Dr. Jekyll allowed his evil side to have own body, independent shell that reflected that side of his personality. But still, Hyde was shorter and smaller than the original Jekyll, representing that he was still only the half of the integrated personality. Hyde’s face wasn’t particularly hideous, but the lack of anything that could be called good, left a mark on it, making the people around feel disgust they could not rationalise. Understanding that and thoroughly noting the results, he drank the potion again and fell onto the floor waking up as Henry Jekyll.

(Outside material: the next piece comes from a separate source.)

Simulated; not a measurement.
{"formula": "Sr2BN2F", "space_group": "Pnma", "property": "point defect", "of": {"defect": "N vacancy", "site": ["N", "4c", 0.3173, 0.25, 0.7293]}, "method": {"name": "HSE06 supercell at one k-point, with the atoms held where r²SCAN left them after a search in PBEsol, and corrected for its size", "program": "VASP 6.6.1, with our DFT code for the band gap and the permittivities, and pydefect 0.10.1 for the correction", "known_error": "Seven anion vacancies' levels were 0.5 eV from measured ones on average."}, "notes": ["Each charge's spin was chosen at a k-point that splits degenerate levels, and in PBEsol unless another came close there, so a higher one may be the true one.", "The remaining notes are on the crystal's structure and ground state.", "The gap in r²SCAN is typically 20 to 30% too narrow, by our tests."], "caution": "Some of these results are doubtful; see the notes after them.", "values": {"host_band_gap_eV": 3.74, "stable_charges": null, "transition_levels": [{"charges": "+1/0", "above_valence_band_eV": null, "below_conduction_band_eV": null}, {"charges": "0/-1", "above_valence_band_eV": null, "below_conduction_band_eV": null}]}, "structure": {"cell": {"a": 9.865, "b": 3.908, "c": 10.197}, "sites": [["Sr", "4c", 0.0262, 0.25, 0.1616], ["Sr", "4c", 0.1767, 0.25, 0.5201], ["B", "4c", 0.2289, 0.25, 0.8276], ["N", "4c", 0.1472, 0.25, 0.9337], ["N", "4c", 0.3173, 0.25, 0.7293], ["F", "4c", 0.4538, 0.25, 0.1005]], "relaxed_in": "r²SCAN", "starting_structure": "a measured one from the Crystallography Open Database"}, "ground_state": {"method": "r²SCAN", "program": "our DFT code", "energy_above_hull_meV_per_atom": 0, "magnetic_order": "none"}, "notes_on_the_results": {"notes": ["Charges from +3 to −3 were calculated, in a supercell of 72 atoms whose images lie 9.9 Å apart. There, at one mean-value k-point, away from Γ, VASP relaxed 13 defect structures with PBEsol, and then, with r²SCAN, the best at each charge that the defect held. A relaxation stops, often at its first step in the second functional, once it is predicted to gain under 4 meV more in the first or 8 meV in the second, and that gain is counted. One that runs out of steps may have up to 50 meV left. The size correction (after Kumagai and Oba) uses a static permittivity of 9.4 to 10.4 by axis. Of two sites it is on the one that is lowest at a charge of +3, by 0.28 eV in PBEsol. Its other charges were started only there, and on another site its levels may differ.", "VASP then ran HSE06 on three of the defect's structures and on the perfect cell, with the atoms held. Those are the states that were stable in r²SCAN or might become so, and the hybrid hasn't tested any other charge. The valence-band top is the perfect cell's highest level, moved by r²SCAN's step from its k-point to the true top, and the gap of 3.7 eV is HSE06's by our DFT code.", "As the Fermi level rises through the gap, the defect's charge seems to go from +1 to 0, then −1. (+1/0) isn't settled: at a charge of 0, the study in r²SCAN, with self-interaction taken out, traps its electron, and the hybrid binds it less than that study does, and by under 0.6 eV if at all, on a structure from that study. Whatever that state's energy, the charges +1 and −1 cross 3.39 eV above the valence-band top and 0.35 eV below the conduction-band bottom, so the donor level is at least that deep. (0/−1) isn't settled: at a charge of 0, the study in r²SCAN, with self-interaction taken out, traps its electron, and the hybrid binds it less than that study does, and by under 0.6 eV if at all, on a structure from that study. The charge of −1 may not be stable at all, since the state at a charge of 0 may lie lower.", "Counting from the valence-band top, the study from r²SCAN's energies, in the same gap, has (+1/0) at 2.62 eV. That study's energy at a charge of 0 isn't plain r²SCAN's, whose self-interaction tends to spread a carrier. The trapped electron's energy is taken from its orbital, as calculated in the same structure without that carrier. Not all of that study's levels are settled.", "At a charge of +1, its nearest B (at first 1.33 Å away) moves about 0.25 Å inwards. At a charge of −1, with two unpaired electrons and 44% of the atoms' spin on one B and one N, its nearest B (at first 1.33 Å away) moves about 0.05 Å outwards.", "With self-interaction taken out, the study in r²SCAN traps an electron 1.12 eV from the conduction-band bottom, at a charge of 0. Methods can differ by half an eV or more on such a carrier, even on one structure.", "These further numbers aren't settled. A state at a charge of 0 isn't counted, since a carrier is bound less than in r²SCAN with its self-interaction taken out. If it is counted, then by HSE06's own states, at +1, 0 and −1, (+1/0) lies 0.45 eV below the conduction-band bottom, and (0/−1) lies 0.24 eV below the conduction-band bottom.", "No starting structure put a second electron into the first one's distortion, so a state with two may lie lower than any here, which would deepen its level or add one.", "HSE06 often makes so wide a gap too narrow, by a few tenths of an eV or, in the widest, by over 2 eV, so levels may lie further from one edge or both than is given, and one just inside the true gap may be missed."]}, "run_times": {"this_property": ["Our DFT code, r²SCAN single point (24 atoms, 24 k-points): 14 s on 4 vCPUs (AMD EPYC).", "Our DFT code, HSE06 single point (24 atoms, 12 k-points): 58 s on 16 vCPUs (AMD EPYC).", "Our DFT code, r²SCAN single point with band energies (24 atoms, 48 k-points, bands at 4 k-points): 24 s on 4 vCPUs (AMD EPYC).", "Our DFT code, r²SCAN DFPT Γ-point phonons, permittivity and Born charges with their ground state (24 atoms, 24 k-points, further k-points of its own for the field's response): 51 s on 16 vCPUs (AMD EPYC).", "pydefect, finite-size charge corrections, 20 runs: 2 to 5 s each on 4 vCPUs, summing to 50 s.", "Its runs, timed or not, include those on the perfect crystal, and the semilocal search for the defect's structures."]}}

But after that night Dr. Jekyll made not only an experiment. His dark side got loose for the first time and he became immediately addicted to the freedom it had. Dr. Jekyll rented a separate room for Mr. Hyde and wrote his first testament that would raise Mr. Utterson’s curiosity later. As Hyde he indulged every pleasure he could even think of - but the more he did the stronger Mr. Hyde grew thus weakening the good side, Dr. Jekyll.

Soon after his first murder, Dr. Jekyll went to sleep as himself but woke up as Hyde, without any drugs. He understood that Hyde was so strong to become his main side of the personality. Dr. Jekyll decided to make a final choice and chose the elderly doctor, dissatisfied with life but respected by friends. But he didn’t have enough willpower to survive the abstinence and soon he again composed a drug to wake up Hyde.

Hyde killed a person again and that time he didn’t want to disappear again. Gathering the rest of his will Dr. Jekyll came into existence for the mere hours and wrote a letter to his friend Dr. Lanyon. But the effect of the drug he made that time didn’t last for long. Dr. Jekyll understood that he came too far and now Hyde controlled it all. He could become himself again only after drinking his own invention.

In despair Dr. Jekyll closed himself in the laboratory trying to invent more effective drugs but in vain. When he had only last dose left, he wrote that letter and another testament. Looking in the mirror to see his real face for the last time he added last lines to his letter - he didn’t care anymore what would happen with Mr. Hyde, because he, the ill-fated but real Henry Jekyll, died now.

It remains unclear who of the two drank the cyanide, unable to bear that life anymore.